For the 14th time in the last 15 seasons No. 7 Gonzaga won the West Coast Conference regular season title, winning 17 straight before falling to BYU in the regular season finale for both. And that result may have changed the tenor of this year’s WCC tournament, with the Cougars now in possession of the marquee victory their NCAA tournament resume lacked. Mark Few’s Bulldogs, led by senior guard Kevin Pangos, don’t lack for options on the perimeter or in the post and they could be a threat to reach the Final Four for the first time in school history.

While those talents make Gonzaga the favorites in Las Vegas, it also makes them an attractive target for the rest of the WCC. BYU and Saint Mary’s finished tied for second, and both teams have all-conference caliber options. The Cougars are led by guards Tyler Haws and Kyle Collinsworth, and Saint Mary’s has senior forward Brad Waldow to call upon in the post. But even with the talent that both teams have, this will not be a three-team tournament.

READ MORE: NBC Sports’ latest Bracketology

Pepperdine, led by junior forward Stacy Davis, once again exceeded preseason expectations under head coach Marty Wilson. The Waves won ten conference games, and while teams such as San Diego, Portland and Santa Clara all finished below .500 they have the ability to pull off a surprise or two in Las Vegas. That could make things tricky for the teams expected to get to Monday’s semifinals, but is it enough to provide a surprise champion?

That won’t be the expectation, with the most important question for the WCC being how many NCAA tournament bids will the conference receive. With Gonzaga being the only lock to hear its name called Selection Sunday the best way to remove any doubt is to win the automatic bid. And that should make for a fun five days at Orleans Arena.

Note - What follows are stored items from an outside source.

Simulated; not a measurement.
{"series": "Permittivity and gap: rutile TiO₂ with 2 Sc for Ti and 1 O vacancy in 8 formula units, in the lowest arrangement found, as a (hkl) film clamped to the lattice of MoO₂", "what_changes": "the film's plane", "about": "These values are gathered from the members' own records, and the series may have further members that aren't given here. A pair of members is compared in the methods that have both. The methods disagree on it if two put it in opposite orders, each by more than any stated margin, and it's otherwise too close to tell if one is within that margin. Signs are counted likewise. A percentage is null where the mean size is within the margin. Agreement between methods doesn't show that they're right.", "quantities": [{"quantity": "1000 over the static permittivity normal to the film", "methods_and_checks": ["DFT in VASP at 0 K, in small ordered cells, from structures that the learned potential PET-MAD proposed. Each functional has its own relaxations. A ferroelectric cell's permittivity is that of one frozen domain. So a dopant or strain that makes it more polar can lower it here, and yet raise it at room temperature, by bringing the Curie point nearer. No such permittivity has a check against measurements. Of the checks against measurements that bear on such cells, r²SCAN+rVV10 passed 1 and missed 4, as the members' records say. It missed the check of changes with doping and alloying. A doped cell is one arrangement in one shape of cell, either of which can decide the sign of a change. Undoped rutile TiO₂ is much too soft here. Its permittivity in r²SCAN+rVV10 is about 270 along a and 440 along c, against a measured 90 and 167 at room temperature, and 115 and 251 at 4 K (Samara and Peercy). So it probably turns polar too readily with strain or dopants. In PBEsol even the stress-free crystal distorts, by its vibration at (½, ½, ¼), which the real one doesn't."], "members": [{"member": "(101)", "note": "As the cell repeats, its added Sc atoms form endless sheets of sites under 4.7 Å apart. By formal charges, its ions' shifts give a polarisation in µC/cm² of 8.3 in r²SCAN+rVV10, 8.2 in PBEsol and 7.4 in the LDA.", "r²SCAN+rVV10": 26.7, "PBEsol": 25.3, "LDA": 27.4}, {"member": "(110)", "note": "As the cell repeats, its added Sc atoms form endless sheets of sites under 4.7 Å apart. By formal charges, its ions' shifts give a polarisation in µC/cm² of 4 in r²SCAN+rVV10, 4.4 in PBEsol and 3.5 in the LDA. Its own record lists a doubt.", "r²SCAN+rVV10": 96.1, "PBEsol": 98.8, "LDA": 93.8}], "agreement": {"margin": 0.8, "all methods": {"on_each_member's_sign": {"agree": 2, "disagree": 0}, "on_each_pair's_order": {"agree": 1, "disagree": 0}}, "PBEsol against r²SCAN+rVV10": {"on_each_member's_sign": {"agree": 2, "disagree": 0}, "on_each_pair's_order": {"agree": 1, "disagree": 0}, "mean_difference": 0.65, "mean_absolute_difference_as_percent_of_the_mean_size": 3.3, "mean_absolute_difference_in_changes_between_members_as_percent_of_their_mean_size": 5.9}, "LDA against r²SCAN+rVV10": {"on_each_member's_sign": {"agree": 2, "disagree": 0}, "on_each_pair's_order": {"agree": 1, "disagree": 0}, "mean_difference": -0.8, "mean_absolute_difference_as_percent_of_the_mean_size": 2.4, "mean_absolute_difference_in_changes_between_members_as_percent_of_their_mean_size": 4.3}}}, {"quantity": "1000 over the mean static permittivity", "methods_and_checks": ["DFT in VASP at 0 K, in small ordered cells, from structures that the learned potential PET-MAD proposed. Each functional has its own relaxations. A ferroelectric cell's permittivity is that of one frozen domain. So a dopant or strain that makes it more polar can lower it here, and yet raise it at room temperature, by bringing the Curie point nearer. No such permittivity has a check against measurements. Of the checks against measurements that bear on such cells, r²SCAN+rVV10 passed 1 and missed 4, as the members' records say. It missed the check of changes with doping and alloying. A doped cell is one arrangement in one shape of cell, either of which can decide the sign of a change. Undoped rutile TiO₂ is much too soft here. Its permittivity in r²SCAN+rVV10 is about 270 along a and 440 along c, against a measured 90 and 167 at room temperature, and 115 and 251 at 4 K (Samara and Peercy). So it probably turns polar too readily with strain or dopants. In PBEsol even the stress-free crystal distorts, by its vibration at (½, ½, ¼), which the real one doesn't."], "members": [{"member": "(101)", "note": "As the cell repeats, its added Sc atoms form endless sheets of sites under 4.7 Å apart. By formal charges, its ions' shifts give a polarisation in µC/cm² of 8.3 in r²SCAN+rVV10, 8.2 in PBEsol and 7.4 in the LDA.", "r²SCAN+rVV10": 23.0, "PBEsol": 21.9, "LDA": 23.7}, {"member": "(110)", "note": "As the cell repeats, its added Sc atoms form endless sheets of sites under 4.7 Å apart. By formal charges, its ions' shifts give a polarisation in µC/cm² of 4 in r²SCAN+rVV10, 4.4 in PBEsol and 3.5 in the LDA. Its own record lists a doubt.", "r²SCAN+rVV10": 35.3, "PBEsol": 36.6, "LDA": 34.6}], "agreement": {"margin": 0.5, "all methods": {"on_each_member's_sign": {"agree": 2, "disagree": 0}, "on_each_pair's_order": {"agree": 1, "disagree": 0}}, "PBEsol against r²SCAN+rVV10": {"on_each_member's_sign": {"agree": 2, "disagree": 0}, "on_each_pair's_order": {"agree": 1, "disagree": 0}, "mean_difference": 0.1, "mean_absolute_difference_as_percent_of_the_mean_size": 4.1, "mean_absolute_difference_in_changes_between_members_as_percent_of_their_mean_size": 19.5}, "LDA against r²SCAN+rVV10": {"on_each_member's_sign": {"agree": 2, "disagree": 0}, "on_each_pair's_order": {"agree": 1, "disagree": 0}, "mean_difference": 0.0, "mean_absolute_difference_as_percent_of_the_mean_size": 2.4, "mean_absolute_difference_in_changes_between_members_as_percent_of_their_mean_size": 11.4}}}, {"quantity": "the permittivity between fields of ±1 MV/cm normal to the film", "methods_and_checks": ["DFT in VASP at 0 K, in small ordered cells, from structures that the learned potential PET-MAD proposed. Each functional has its own relaxations. Of the checks against measurements that bear on such cells, r²SCAN+rVV10 passed none and missed 1, as the members' records say. A doped cell is one arrangement in one shape of cell, either of which can decide the sign of a change."], "members": [{"member": "(101)", "note": "As the cell repeats, its added Sc atoms form endless sheets of sites under 4.7 Å apart.", "r²SCAN+rVV10": 37.4, "PBEsol": 39.4, "LDA": 36.3}, {"member": "(110)", "note": "As the cell repeats, its added Sc atoms form endless sheets of sites under 4.7 Å apart. Its own record lists a doubt.", "r²SCAN+rVV10": 10.4, "PBEsol": 10.1, "LDA": 10.6}], "agreement": {"margin": 1.1, "all methods": {"on_each_member's_sign": {"agree": 2, "disagree": 0}, "on_each_pair's_order": {"agree": 1, "disagree": 0}}, "PBEsol against r²SCAN+rVV10": {"on_each_member's_sign": {"agree": 2, "disagree": 0}, "on_each_pair's_order": {"agree": 1, "disagree": 0}, "mean_difference": 0.85, "mean_absolute_difference_as_percent_of_the_mean_size": 4.8, "mean_absolute_difference_in_changes_between_members_as_percent_of_their_mean_size": 8.5}, "LDA against r²SCAN+rVV10": {"on_each_member's_sign": {"agree": 2, "disagree": 0}, "on_each_pair's_order": {"agree": 1, "disagree": 0}, "mean_difference": -0.45, "mean_absolute_difference_as_percent_of_the_mean_size": 2.7, "mean_absolute_difference_in_changes_between_members_as_percent_of_their_mean_size": 4.8}}}, {"quantity": "the gap, in eV", "methods_and_checks": ["DFT in VASP at 0 K, in small ordered cells, from structures that the learned potential PET-MAD proposed. Each functional has its own relaxations, but for the hybrids and any G₀W₀, which are on the r²SCAN+rVV10 structures. Of the checks against measurements that bear on such cells, HSE06 passed 1 and missed none, as the members' records say. A doped cell is one arrangement in one shape of cell, either of which can decide the sign of a change."], "members": [{"member": "(101)", "note": "As the cell repeats, its added Sc atoms form endless sheets of sites under 4.7 Å apart.", "r²SCAN+rVV10": 2.75, "PBEsol": 2.4, "LDA": 2.34, "HSE06": 3.99, "dielectric-dependent hybrid": 3.97}, {"member": "(110)", "note": "As the cell repeats, its added Sc atoms form endless sheets of sites under 4.7 Å apart. Its own record lists a doubt.", "r²SCAN+rVV10": 2.98, "PBEsol": 2.63, "LDA": 2.54, "HSE06": 4.2, "dielectric-dependent hybrid": 4.32}], "agreement": {"margin": 0.02, "all methods": {"on_each_member's_sign": {"agree": 2, "disagree": 0}, "on_each_pair's_order": {"agree": 1, "disagree": 0}}, "PBEsol against r²SCAN+rVV10": {"on_each_member's_sign": {"agree": 2, "disagree": 0}, "on_each_pair's_order": {"agree": 1, "disagree": 0}, "mean_difference": -0.35, "mean_absolute_difference_as_percent_of_the_mean_size": 12.2, "mean_absolute_difference_in_changes_between_members_as_percent_of_their_mean_size": 0.0}, "LDA against r²SCAN+rVV10": {"on_each_member's_sign": {"agree": 2, "disagree": 0}, "on_each_pair's_order": {"agree": 1, "disagree": 0}, "mean_difference": -0.425, "mean_absolute_difference_as_percent_of_the_mean_size": 14.8, "mean_absolute_difference_in_changes_between_members_as_percent_of_their_mean_size": 13.0}, "HSE06 against r²SCAN+rVV10": {"on_each_member's_sign": {"agree": 2, "disagree": 0}, "on_each_pair's_order": {"agree": 1, "disagree": 0}, "mean_difference": 1.23, "mean_absolute_difference_as_percent_of_the_mean_size": 42.9, "mean_absolute_difference_in_changes_between_members_as_percent_of_their_mean_size": 8.7}, "dielectric-dependent hybrid against r²SCAN+rVV10": {"on_each_member's_sign": {"agree": 2, "disagree": 0}, "on_each_pair's_order": {"agree": 1, "disagree": 0}, "mean_difference": 1.28, "mean_absolute_difference_as_percent_of_the_mean_size": 44.7, "mean_absolute_difference_in_changes_between_members_as_percent_of_their_mean_size": 52.2}}}]}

2.180", "O 2.774 1.206 1.808", "O 0.514 -1.497 -1.737", "Si 1.017 -2.441 -0.503", "O 0.618 -3.964 -0.960", "O 2.617 -2.331 -0.233", "O 0.250 -2.054 0.901", "O 3.611 0.147 -0.509", "O 1.534 0.833 -1.894", "O -2.416 -2.086 0.822", "O -2.483 0.355 2.169", "H -2.982 0.972 0.667", "H -1.137 -1.010 -1.725", "H -3.021 1.273 -3.682", "H 1.260 3.541 2.906", "H 0.341 -0.561 1.711", "H 3.184 0.839 0.978", "H 0.635 -4.667 -0.295", "H 3.069 -1.449 -0.318", "H -0.751 -2.132 0.902", "H 4.465 0.337 -0.926", "H 0.953 -0.571 -1.846", "H 2.887 0.482 -1.134", "H -2.586 -1.329 1.424", "H -2.477 -1.683 -0.071", "H -1.503 0.429 2.276", "H -2.879 0.696 2.985"]}, "run_times": ["search by a learned potential (OrbMol-v2) plus a model of solvation (37 atoms): 1,015 s on 32 vCPUs (AMD EPYC).", "convergence of saddles, with the descents to their ends, by B3LYP-D4 in C-PCM water, in PySCF, 4 runs (37 atoms): 1,698 to 5,852 s each on 16 vCPUs (AMD EPYC, Intel Xeon).", "relaxation of the lowest candidates by B3LYP-D4 in C-PCM water, in PySCF, 4 runs (26 to 37 atoms): 994 to 1,178 s each on 16 vCPUs (AMD EPYC).", "vibrations by B3LYP-D4 in C-PCM water, in PySCF, 11 runs (26 to 37 atoms): 688 to 1,610 s each on 32 vCPUs (AMD EPYC, Intel Xeon).", "search by a learned potential (OrbMol-v2) plus a model of solvation, 3 runs (11 to 26 atoms): 276 to 701 s each on 16 vCPUs (AMD EPYC).", "relaxation of the lowest candidates by B3LYP-D4 in C-PCM water, in PySCF, 3 runs (3 to 11 atoms): 17 to 108 s each on 4 vCPUs (AMD EPYC).", "vibrations by B3LYP-D4 in C-PCM water, in PySCF, 3 runs (3 to 11 atoms): 7 to 101 s each on 4 vCPUs (AMD EPYC).", "search by a learned potential (OrbMol-v2) plus a model of solvation, 2 runs (3 to 9 atoms): 10 to 208 s each on 4 vCPUs (AMD EPYC).", "relaxation of the lowest candidates by B3LYP-D4 in C-PCM water, in PySCF (20 atoms): 284 s on 8 vCPUs (AMD EPYC).", "vibrations by B3LYP-D4 in C-PCM water, in PySCF (20 atoms): 768 s on 16 vCPUs (AMD EPYC).", "def2-TZVPD single points in PySCF, in four functionals in SMD water, and in ωB97M-V also in C-PCM and a vacuum, 5 runs (37 atoms): 1,074 to 1,486 s each on 16 vCPUs (AMD EPYC, Intel Xeon).", "def2-TZVPD single points in PySCF, in four functionals in SMD water, and in ωB97M-V also in C-PCM and a vacuum (26 atoms): 890 s on 8 vCPUs (Intel Xeon).", "def2-TZVPD single points in PySCF, in four functionals in SMD water, and in ωB97M-V also in C-PCM and a vacuum, 4 runs (3 to 20 atoms): 18 to 906 s each on 4 vCPUs (AMD EPYC, Intel Xeon)."]}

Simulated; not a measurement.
{"formula": "Bi3SbO7", "space_group": "P-1", "property": "Bader charges", "method": {"name": "r²SCAN, with Bader's analysis of the density", "program": "our DFT code", "known_error": "In our tests on over 100 crystals, our DFT code's and VASP's mean charges of an element differed by 0.01 e in the median, and by about 0.3 e at most, in perchlorates, where our DFT code's match a calculation with all the electrons."}, "notes": ["Sites are numbered by element in the order of the structure's list, and are given only where an element's atoms differ by 0.05 e or more.", "A Bader charge is not an oxidation state: in a salt it's usually smaller, and in an alloy it also counts how the atoms share the space.", "Our own script averages the atoms' charges, and gives any maximum of the density on a bond between two like atoms of a non-metal or metalloid to those atoms.", "The values leave out spin–orbit coupling.", "The remaining notes are on the crystal's structure and ground state.", "With spin–orbit coupling a gap in r²SCAN is usually too narrow, so it needn't be nearer the real one than the gap without."], "structure": {"cell": {"a": 6.643, "b": 7.032, "c": 7.62, "alpha": 73.5, "beta": 89.24, "gamma": 75.84}, "sites": [["Bi", "2i", 0.2611, 0.543, 0.3678], ["Bi", "2i", 0.2647, 0.4962, 0.8777], ["Bi", "2i", 0.4883, 0.009, 0.2557], ["Sb", "1a", 0, 0, 0], ["Sb", "1b", 0, 0, 0.5], ["O", "2i", 0.0942, 0.9279, 0.2687], ["O", "2i", 0.1118, 0.7026, 0.6189], ["O", "2i", 0.1141, 0.7017, 0.0355], ["O", "2i", 0.2738, 0.0576, 0.524], ["O", "2i", 0.2741, 0.0499, 0.9424], ["O", "2i", 0.4703, 0.3775, 0.1839], ["O", "2i", 0.4722, 0.3381, 0.6371]], "relaxed_in": "r²SCAN", "starting_structure": "a measured one from the Crystallography Open Database"}, "values": {"mean_charges_e": {"Bi": 1.97, "Sb": 3.08, "O": -1.28}, "charges_of_unlike_sites_e": {"Bi1": 1.95, "Bi2": 1.94, "Bi3": 2.01, "O1": -1.31, "O2": -1.29, "O3": -1.29, "O4": -1.28, "O5": -1.3, "O6": -1.26, "O7": -1.25}, "mean_basin_volumes_Å3": {"Bi": 19.1, "Sb": 9.1, "O": 14.1}}, "ground_state": {"method": "r²SCAN", "program": "our DFT code", "energy_above_hull_meV_per_atom": 0, "magnetic_order": "none"}, "notes_on_the_results": {"notes": ["The remaining notes are on the crystal's structure and ground state.", "Without spin–orbit coupling, a wide gap in r²SCAN of an oxide of Bi is typically within about 10% of the measured edge of absorption."]}, "run_times": {"this_property": ["Our DFT code, r²SCAN single point with Bader charges (22 atoms, 120 k-points): 18 s on 16 vCPUs (AMD EPYC)."]}}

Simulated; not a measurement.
{"formula": "NaY3SiS7", "space_group": "P6_3", "property": "phonon spectrum", "method": {"name": "harmonic phonons by finite displacements in r²SCAN", "program": "The DFT code for the forces and phonopy 4.13 for the interpolation, with our own scripts for the force constants and sums", "known_error": "In our tests of r²SCAN on insulators without moments, the highest optical frequency at Γ, without any longitudinal shift, was typically 1.3% from the measured one (91 crystals) and the entropy at 298 K 1.2% (62), with nine in ten within about 6 and 4%, but one soft polar mode was 30% too low."}, "notes": ["The force constants are from frozen waves at 4 distinct wavevectors, on a superlattice that is at least 11 Å across.", "The LO–TO splitting is from Born charges and ε∞ found by perturbation theory with r²SCAN.", "The optical frequencies at Γ are without the shift of the longitudinal modes.", "The sums over the modes are given whether or not the crystal survives to each temperature, and leave out anharmonicity and thermal expansion.", "An instability between the calculated wavevectors could be missed, as could a weak one to a uniform strain.", "The Debye temperature is that of a Debye spectrum with the same mean frequency, and can lie far from the usual one, which rests on the sound waves.", "The dispersion's lines are in the reciprocal axes of the conventional cell, and run from Γ up to the wave that doubles the primitive cell. A point with * is interpolated, which is least sure for the lowest branches, and can make a real mode imaginary. At ζ = 0 the longitudinal modes have their shift for that direction.", "The remaining notes are on the crystal's structure and ground state.", "The gap in r²SCAN is typically 20 to 30% too narrow, by our tests."], "values": {"has_imaginary_modes": false, "highest_frequency_cm-1": 567, "optical_frequencies_at_gamma_cm-1": [60, 99, 99, 100, 100, 101, 108, 108, 108, 126, 126, 126, 128, 128, 147, 147, 157, 160, 160, 160, 171, 171, 184, 185, 185, 189, 197, 197, 201, 201, 202, 208, 210, 210, 211, 213, 213, 225, 225, 231, 233, 233, 241, 247, 256, 256, 257, 257, 264, 271, 280, 280, 291, 291, 302, 304, 304, 307, 323, 324, 324, 395, 396, 497, 497, 516, 516, 546, 551], "highest_longitudinal_frequency_at_gamma_cm-1": 567, "frequencies_at_zone_boundary_cm-1": {"M": [54, 56, 62, 69, 91, 92, 96, 97, 102, 104, 108, 109, 113, 119, 123, 123, 132, 133, 151, 158, 158, 161, 166, 172, 176, 180, 186, 189, 191, 194, 196, 198, 200, 205, 205, 205, 211, 213, 219, 220, 223, 231, 233, 236, 237, 239, 245, 250, 259, 268, 268, 272, 279, 282, 284, 292, 293, 301, 302, 309, 317, 323, 324, 326, 395, 396, 497, 511, 517, 519, 548, 550], "L": [71, 71, 76, 76, 84, 84, 95, 95, 106, 106, 111, 111, 125, 125, 132, 132, 143, 143, 148, 148, 154, 154, 172, 172, 177, 177, 183, 183, 190, 190, 193, 193, 195, 195, 209, 209, 216, 216, 223, 223, 230, 230, 240, 240, 251, 251, 261, 261, 265, 265, 271, 271, 286, 286, 290, 290, 294, 294, 302, 302, 310, 310, 316, 316, 402, 402, 508, 508, 508, 508, 562, 562], "A": [71, 71, 74, 74, 95, 95, 96, 96, 97, 97, 110, 110, 128, 128, 131, 131, 145, 145, 145, 145, 151, 151, 178, 178, 178, 178, 179, 179, 190, 190, 191, 191, 196, 196, 197, 197, 218, 218, 219, 219, 245, 245, 245, 245, 246, 246, 260, 260, 264, 264, 276, 276, 279, 279, 293, 293, 294, 294, 306, 306, 310, 310, 313, 313, 402, 402, 507, 507, 508, 508, 564, 564]}, "dispersion_cm-1": {"(ζ, 0, 0)": {"ζ = 0": [0, 0, 0, 60, 99, 99, 100, 100, 101, 108, 108, 108, 126, 126, 128, 128, 128, 147, 151, 157, 160, 160, 160, 171, 180, 184, 185, 185, 189, 197, 201, 201, 202, 207, 208, 210, 211, 211, 213, 213, 225, 231, 233, 233, 233, 241, 247, 256, 257, 257, 264, 271, 280, 280, 282, 291, 302, 304, 304, 307, 316, 323, 324, 326, 395, 396, 497, 516, 516, 516, 546, 551], "ζ = 1/4*": [32, 34, 53, 62, 90, 95, 97, 98, 101, 105, 109, 111, 118, 123, 125, 126, 130, 146, 151, 154, 160, 161, 163, 172, 179, 182, 183, 187, 191, 194, 198, 200, 202, 204, 206, 209, 209, 213, 215, 220, 223, 230, 232, 235, 236, 241, 244, 254, 257, 264, 266, 272, 279, 281, 283, 292, 299, 302, 302, 309, 316, 323, 325, 325, 395, 396, 497, 512, 516, 518, 547, 551], "ζ = 1/2": [54, 56, 62, 69, 91, 92, 96, 97, 102, 104, 108, 109, 113, 119, 123, 123, 132, 133, 151, 158, 158, 161, 166, 172, 176, 180, 186, 189, 191, 194, 196, 198, 200, 205, 205, 205, 211, 213, 219, 220, 223, 231, 233, 236, 237, 239, 245, 250, 259, 268, 268, 272, 279, 282, 284, 292, 293, 301, 302, 309, 317, 323, 324, 326, 395, 396, 497, 511, 517, 519, 548, 550]}, "(ζ, ζ, 0)": {"ζ = 0": [0, 0, 0, 60, 99, 99, 100, 100, 101, 108, 108, 108, 126, 126, 128, 128, 128, 147, 151, 157, 160, 160, 160, 171, 180, 184, 185, 185, 189, 197, 201, 201, 202, 207, 208, 210, 211, 211, 213, 213, 225, 231, 233, 233, 233, 241, 247, 256, 257, 257, 264, 271, 280, 280, 282, 291, 302, 304, 304, 307, 316, 323, 324, 326, 395, 396, 497, 516, 516, 516, 546, 551], "ζ = 1/3*": [58, 69, 72, 72, 76, 76, 99, 99, 104, 104, 106, 109, 112, 123, 123, 126, 136, 136, 138, 156, 159, 159, 169, 169, 177, 181, 181, 192, 195, 195, 197, 199, 201, 201, 206, 207, 207, 216, 216, 223, 225, 225, 236, 236, 237, 237, 248, 253, 253, 267, 272, 275, 275, 283, 283, 295, 295, 295, 306, 306, 318, 324, 324, 325, 396, 396, 498, 513, 513, 520, 549, 549], "ζ = 1/2": [54, 56, 62, 69, 91, 92, 96, 97, 102, 104, 108, 109, 113, 119, 123, 123, 132, 133, 151, 158, 158, 161, 166, 172, 176, 180, 186, 189, 191, 194, 196, 198, 200, 205, 205, 205, 211, 213, 219, 220, 223, 231, 233, 236, 237, 239, 245, 250, 259, 268, 268, 272, 279, 282, 284, 292, 293, 301, 302, 309, 317, 323, 324, 326, 395, 396, 497, 511, 517, 519, 548, 550]}, "(0, 0, ζ)": {"ζ = 0": [0, 0, 0, 62, 99, 99, 100, 100, 101, 108, 108, 108, 126, 126, 128, 128, 137, 147, 147, 157, 160, 160, 171, 171, 180, 184, 185, 185, 197, 197, 199, 201, 201, 203, 208, 210, 210, 211, 213, 213, 225, 225, 233, 233, 235, 247, 256, 256, 257, 257, 261, 271, 272, 280, 280, 291, 291, 304, 304, 307, 323, 324, 324, 324, 395, 397, 497, 497, 516, 516, 551, 567], "ζ = 1/4*": [49, 50, 71, 79, 85, 85, 89, 93, 100, 106, 108, 109, 126, 127, 131, 132, 148, 152, 155, 155, 155, 157, 161, 170, 176, 182, 183, 185, 188, 191, 195, 196, 197, 199, 202, 209, 210, 211, 213, 227, 234, 238, 238, 240, 243, 248, 253, 255, 259, 260, 260, 277, 278, 284, 285, 290, 297, 299, 303, 313, 315, 316, 317, 318, 398, 400, 500, 501, 513, 513, 557, 567], "ζ = 1/2": [71, 71, 74, 74, 95, 95, 96, 96, 97, 97, 110, 110, 128, 128, 131, 131, 145, 145, 145, 145, 151, 151, 178, 178, 178, 178, 179, 179, 190, 190, 191, 191, 196, 196, 197, 197, 218, 218, 219, 219, 245, 245, 245, 245, 246, 246, 260, 260, 264, 264, 276, 276, 279, 279, 293, 293, 294, 294, 306, 306, 310, 310, 313, 313, 402, 402, 507, 507, 508, 508, 564, 564]}}, "density_of_states": {"bin_width_cm-1": 40, "percent_of_modes": [0, 5, 12, 13, 16, 15, 12, 14, 2, 2, 1, 0, 6, 2, 1]}, "mean_frequency_cm-1": 230, "mean_frequency_by_element_cm-1": {"Na": 247, "Y": 131, "Si": 393, "S": 246}, "debye_temperature_of_the_mean_frequency_K": 440, "widest_gap_cm-1": 95, "branch_groups": [{"branches": 64, "range_cm-1": [0, 326], "kinetic_energy_percent": {"S": 59, "Y": 28}}, {"branches": 2, "range_cm-1": [395, 402], "kinetic_energy_percent": {"S": 99}}, {"branches": 4, "range_cm-1": [497, 520], "kinetic_energy_percent": {"Si": 60, "S": 39}}, {"branches": 2, "range_cm-1": [546, 567], "kinetic_energy_percent": {"Si": 63, "S": 36}}], "zero_point_energy_meV_per_atom": 42.7, "vibrational_free_energy_meV_per_atom": {"50 K": 42, "100 K": 40, "200 K": 26, "298 K": 2, "600 K": -111, "1000 K": -319}, "vibrational_entropy_J_per_K_mol_atoms": {"50 K": 1.9, "100 K": 7.6, "200 K": 18.8, "298 K": 27.2, "600 K": 43.5, "1000 K": 56.0}, "isochoric_heat_capacity_J_per_K_mol_atoms": {"50 K": 4.5, "100 K": 12.2, "200 K": 19.6, "298 K": 22.2, "600 K": 24.2, "1000 K": 24.7}, "isochoric_specific_heat_at_298_K_J_per_g_K": 0.491, "mean_on_site_force_constant_N_per_m": {"Na": 88, "Y": 108, "Si": 305, "S": 132}, "rms_displacement_along_one_axis_at_298_K_Å": {"Na": 0.094, "Y": 0.09, "Si": 0.08, "S": 0.087}, "rms_displacement_along_one_axis_at_0_K_Å": {"Na": 0.058, "Y": 0.041, "Si": 0.047, "S": 0.051}, "rms_displacement_by_axis_at_298_K_Å": {"Na": {"c": 0.094, "perpendicular to c": 0.093}, "Y": {"c": 0.095, "perpendicular to c": 0.087}, "Si": {"c": 0.072, "perpendicular to c": 0.084}, "S": {"c": 0.088, "perpendicular to c": 0.086}}}, "structure": {"cell": {"a": 9.945, "c": 5.742}, "sites": [["Na", "2a", 0, 0, 0], ["Y", "6c", 0.1315, 0.3623, 0.2849], ["Si", "2b", "1/3", "2/3", 0.8727], ["S", "2b", "1/3", "2/3", 0.5055], ["S", "6c", 0.0971, 0.2612, 0.7472], ["S", "6c", 0.1087, 0.5853, 0.0223]], "relaxed_in": "r²SCAN", "starting_structure": "a measured one from the Crystallography Open Database"}, "ground_state": {"method": "r²SCAN", "program": "dft", "energy_above_hull_meV_per_atom": 60, "magnetic_order": "none"}, "notes_on_the_results": {"notes": ["The zone's boundary is listed only where a wave doubles the cell. The softest mode there has 61% of its kinetic energy on Y and 32% on S, and moves the atoms mostly perpendicular to c. Y moves furthest."]}, "run_times": {"this_property": ["r²SCAN single point (24 atoms, 72 k-points): 48 s on 4 vCPUs (AMD EPYC).", "r²SCAN single point, 108 runs: from 18 s (24 atoms, 72 k-points) to 85 s (48 atoms, 36 k-points) on 16 vCPUs (AMD EPYC), summing to 87 min.", "r²SCAN DFPT permittivity and Born charges with their ground state (24 atoms, 45 k-points, further k-points of its own for the field's response): 25 s on 16 vCPUs (AMD EPYC).", "phonopy, phonon spectrum and thermal properties from given force constants (24 atoms): 5 s on 4 vCPUs (AMD EPYC).", "phonopy, phonon density of states from given force constants (24 atoms): 3 s on 4 vCPUs (AMD EPYC).", "phonopy, phonon dispersion from given force constants (24 atoms): 2 s on 4 vCPUs (Intel Xeon).", "Together these used 23 vCPU-hours."]}}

MORE: NBCSports.com’s 2015 Conference Tournament Previews

The Bracket

source:   When: March 5-10 (no games Sunday, March 8)

Where: Orleans Arena, Las Vegas

Final: March 10, 9:00 p.m. (ESPN)

Favorite: Gonzaga

The Bulldogs are the clear favorites in Las Vegas thanks to their dominance throughout WCC play. In addition to Pangos and Wiltjer, Mark Few can call upon a host of experienced options including WCC Defensive Player of the Year Gary Bell Jr., wing Byron Wesley and bigs Przemek Karnowski and Domantas Sabonis. And with players such as Kyle Dranginis and Eric McClellan serving as reserves, the Bulldogs have depth as well. Skilled offensively and solid defensively, Gonzaga can use this weekend as a springboard into the NCAA tournament.

And if they lose?: BYU

The Cougars have little trouble putting points on the board, as they averaged 81.1 points per game and shot 46.4 percent from the field in conference games. Haws and Collinsworth lead the way for BYU, with Chase Fischer and Anson Winder both averaging at least 13 points per contest as well. BYU arrives in Las Vegas having won six straight games, and a key during the stretch has been senior guard Skyler Halford. Scoring 8.7 points per game on the season, Halford is averaging 14.8 ppg during this current win streak. If that continues, and BYU can string together stops on the other end, they’re a threat to win the tournament.

Other Contenders

  • Saint Mary’s: Brad Waldow leads the way for Randy Bennett’s team, and they’re experienced on the perimeter thanks to the presence of players such as seniors Aaron Bright and Kerry Carter. The Gaels ranked second in the WCC in both field goal and three-point percentage in league games, and they were tops in the WCC in defensive rebounding percentage. If Garrett Jackson can build on his final two games of the regular season (19.5 ppg, 4.0 rpg), that would undoubtedly help the Gaels.
  • Pepperdine: Marty Wilson’s Waves won ten conference games thanks in large part to their defense, as they were second in the WCC in field goal percentage defense and first in three-point percentage defense. Forwards Stacy Davis and Jett Raines lead the way offensively, and guards Jeremy Major and freshman Shawn Olden are solid as well. The key for Pepperdine: rebounding, as they ranked ninth in the WCC in defensive rebounding percentage in conference games (65.9%).

Sleeper: San Francisco

Unlike the Pilots, Rex Walters’ team enters the tournament having won four of its last five games. Of course three of those wins came against teams seeded seventh (Santa Clara), ninth (Pacific) and tenth (Loyola Marymount), with Pepperdine being the other. Kruize Pinkins and Mark Tollefsen lead the way for a team that has three players averaging between 12.3 and 14.2 points per game.

Deeper Sleeper: San Diego

The Toreros are the five-seed, but they’ve struggled mightily on the offensive end in conference games (last in field goal percentage, eighth in three-point percentage). The good news is that they have an experienced backcourt of Christopher Anderson and Johnny Dee, with the latter having the ability to get rolling from deep. But if they’re to make a run, players such as Duda Sanadze and Thomas Jacobs will need to step forward in the scoring department with Jito Kok serving as the defensive anchor in the post.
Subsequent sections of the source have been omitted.